Kilminorth Woods is a local nature reserve and is a haven for wildlife. It is an ancient oak woodland. It has been continuously wooded for more than 400 years, thanks to the practice of coppicing. This has prolonged the life of individual trees throughout the woods.
Many species of birds nest here, including birds of prey such as the buzzard and peregrine, waterbirds like herons and shelducks, and songbirds such as mistle thrushes and goldfinches. Spring flowers include primroses and bluebells, followed by dog violets and wood anemones. Many different species of moths and butterflies flutter through the woods. In summer woodpeckers drill in the trees for bugs. In autumn squirrels collect nuts and a wide assortment of fungi provides food and shelter for an equally diverse range of insects and invertebrates. In winter you may glimpse a shy roe deer through the trees.

  1. Turn left, uphill, (signed to Giant's Hedge as well as Watergate), following the waymarkers along the top path until you reach a small footpath signed through the trees on your left.
  2. Take this path and follow it steeply uphill, carrying on up through the holloway beyond to the fields at the top. Follow the signs through fields to come out on a track which leads to the road.

Holloway is a sunken road or 'harrowed path' - the word comes from the Anglo-Saxon hola weg.
The holloway, or sunken track, running up from Kilminorth Woods to Kilminorth itself has been worn into the hillside by the passage of many feet, hooves and wheels over the centuries, but this is likely to be from more recent times than the Giant's Hedge. The remains of the ancient earthwork known as "Giant's Hedge" can be seen, here and there, as you walk along the path through the woods.
The board at the Millpool entrance explains how this came to be:
"Jack the Giant having nothing to do built a hedge from Lerryn to Looe!"
Other versions attribute it to the Devil, who also found himself with nothing to do one day.
The bank stretches some nine miles, from the Fowey Estuary to the Looe Estuary, and it is one of the largest ancient earth banks in the UK. In places it is up to 15 feet high and 24 feet wide, and parts of it are stone-faced. It represents the northern boundary of a territory defined by south flowing rivers on its eastern and western sides, and by the ocean on its southern side.
It is thought to date from the Dark Ages. Historians think that it was probably the boundary of a tribal chief's petty kingdom (one of many small kingdoms around Britain before the tenth century creation of the kingdom of England). Another theory is that it may have been a "last-ditch" defence of the Cornish against the Saxon incursions of the ninth and tenth centuries.
1930s archaeologist C.K.Croft Andrew suggested that the Giant's Hedge originally ran from the Lammana Chapel, above the Coast Path as you come into Looe, but no evidence has been found to prove this.

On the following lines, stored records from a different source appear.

MgBe10Ge2Sb4P6 (P4/nmm)
functional: ML-r2SCAN
static k value: 16.1

Sm2SnS5 (P21/m)
functional: ML-r2SCAN
static k value: 19.9

hexagonal AcO(NO$_3$) (P$\bar{6}$2c, hexagonal)
functional: ML-r2SCAN
static k value: 9.6

La8BeCu3Bi4S20 (Pnma)
functional: ML-r2SCAN and r2SCAN+rVV10
static k value: 24.3

monoclinic Mg$_4$Si$_4$Sb$_3$AsP$_4$ (Cc, monoclinic)
functional: ML-r2SCAN
static k value: 11.3

tetragonal SrTcO$_3$
functional: ML-r2SCAN
static k value: 24.6

orthorhombic GaHg$_3$BO$_6$ (Pnnm, orthorhombic)
functional: ML-r2SCAN
static k value: 11.0

Gd2MoO6 (I-42m)
functional: ML-r2SCAN and HSE06
static k value: 12.8

Sb3AsTe6 (Pmc21)
functional: ML-r2SCAN
static k value: 94

Lu2(CO3)3 (I4/m)
functional: ML-r2SCAN
static k value: 7.8

orthorhombic Ba$_2$Ni$_3$O$_5$ (Cmmm, orthorhombic)
functional: ML-PBEsol+U
static k value: 17.2

cubic K$_2$LiGaF$_6$ (Fm$\bar{3}$m, cubic)
functional: ML-r2SCAN
static k value: 7.4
Estimates, from a fitted model

# ML-estimated formation enthalpy [eV/atom]; ML-estimated thermal conductivity [W m⁻¹ K⁻¹]; ML-estimated bulk modulus B [gigapascals]
NaH2BrO is -1.36 1.41 20.8
NaTi2Fe is -0.02 18.6 53
Li3HfInF10 is -3.37 2.09 67
Rb5TlO4 is -1.27 1.19 33.0
GdFePd2O7 is -1.54 3.95 179
Gd6Ge4O17 is -3.08 2.91 110
Ti2Si is -0.72 30.7 141
ScTe4Sb is -0.63 2.10 31.7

Properties predicted by machine learning for real and hypothetical materials (not first-principles results)

Crystal	Space group	Method	Plasma frequency [eV]
SrTi3Cu	P21/m	ML-DFT (r2SCAN)	1.83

Output of a DFT surrogate (not first-principles results)

According to ML-DFT (r2SCAN), amorphous SiO2/HfO2 with an oxide layer of 75% Mo and 25% Be (remark: a learned potential made the glass; this method failed a lab check; the HfO2 is largely crystalline) has a ΔVth of -0.121 V.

| compound | method | electron barrier [eV] |
|---|---|---|
| Zr(0001)/YTaO4(−111) stack | ML-r2SCAN+rVV10 with HSE06 band edges | 1.25 |
| V(110)/YTaO4(010) stack | ML-r2SCAN+rVV10 with HSE06 band edges | 1.23 |
| Zn(0001)/YF3(001) stack | ML-r2SCAN+rVV10 with HSE06 band edges | 4.16 |
| Os(0001) on NaF(001) (rock salt structure) | ML-r2SCAN+rVV10 with HSE06 band edges | 4.84 |
| Tl(0001)/AlF3(01−12) stack | ML-r2SCAN+rVV10 with HSE06 band edges | 1.30 |
| K(110) on TiO2(101) (anatase structure) | ML-r2SCAN+rVV10 with HSE06 band edges | -0.04 |
| Cd(0001)/YVO4(100) stack | ML-r2SCAN+rVV10 with HSE06 band edges | 0.25 |
| In(101)/KCl(001) stack | ML-r2SCAN+rVV10 with HSE06 band edges | 2.68 |
| Pb(001)/LaInO3(100) stack | ML-r2SCAN+rVV10 with HSE06 band edges | 1.26 |
| Pd(001)/HfSiO4(100) stack | ML-r2SCAN+rVV10 with HSE06 band edges | 3.23 |
| Ta(110)/SrSnO3(001) stack | ML-r2SCAN+rVV10 with HSE06 band edges | -0.20 |
| Rh(001)/diamond-type C(110) stack | ML-r2SCAN+rVV10 with HSE06 band edges | 4.10 |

  1. Turn left on the road and walk about half a mile to the main A387 Polperro Road. Cross the road to carry on in the same direction on the small road beyond, past Waylands Farm, to the sharp left-hand bend at Tencreek.

Take the footpath through the caravan site and follow the waymarkers downhill through fields, keeping the hedges on your right, past the tower to the road.
The pair of towers on the hillside are identified on the map as landmarks. They have a matching pair on the hillside above Hannfore, as you approach Looe. This is a nautical measured mile, which the navy uses to measure a ship's speed.

  1. Turn right and follow the road down into Talland.

Talland Bay has been the scene of many a shipwreck, three of which still lie on the seabed and are frequently visited by divers. In 1922 a French trawler, the Marguerite, was driven onto the rocks by a south-westerly gale. Her boiler is still visible on the shore at low tide.
Talland's two tiny and secluded shingle beaches were much loved in the past by smugglers. Tales abound of the men who brought their goods ashore in the donkey carts (which carried seaweed up to the fields for fertiliser), or even, in one legend, in a hearse.
Other people who have spent time here in more legitimate pursuits include Dame Judi Dench, who enjoyed many a childhood holiday in Talland, and TV's Richard and Judy, who have a home here.

  1. In the car park turn left onto the South West Coast Path and follow it around the coast and back to West Looe. From the bus stop by the Fire Station catch the Western Greyhound 572 bus back to Looe Bay Holiday Park.

Nearby refreshments

There are numerous restaurants, pubs and tea shops in Looe, as well as the Smugglers Rest and the beach café at Talland.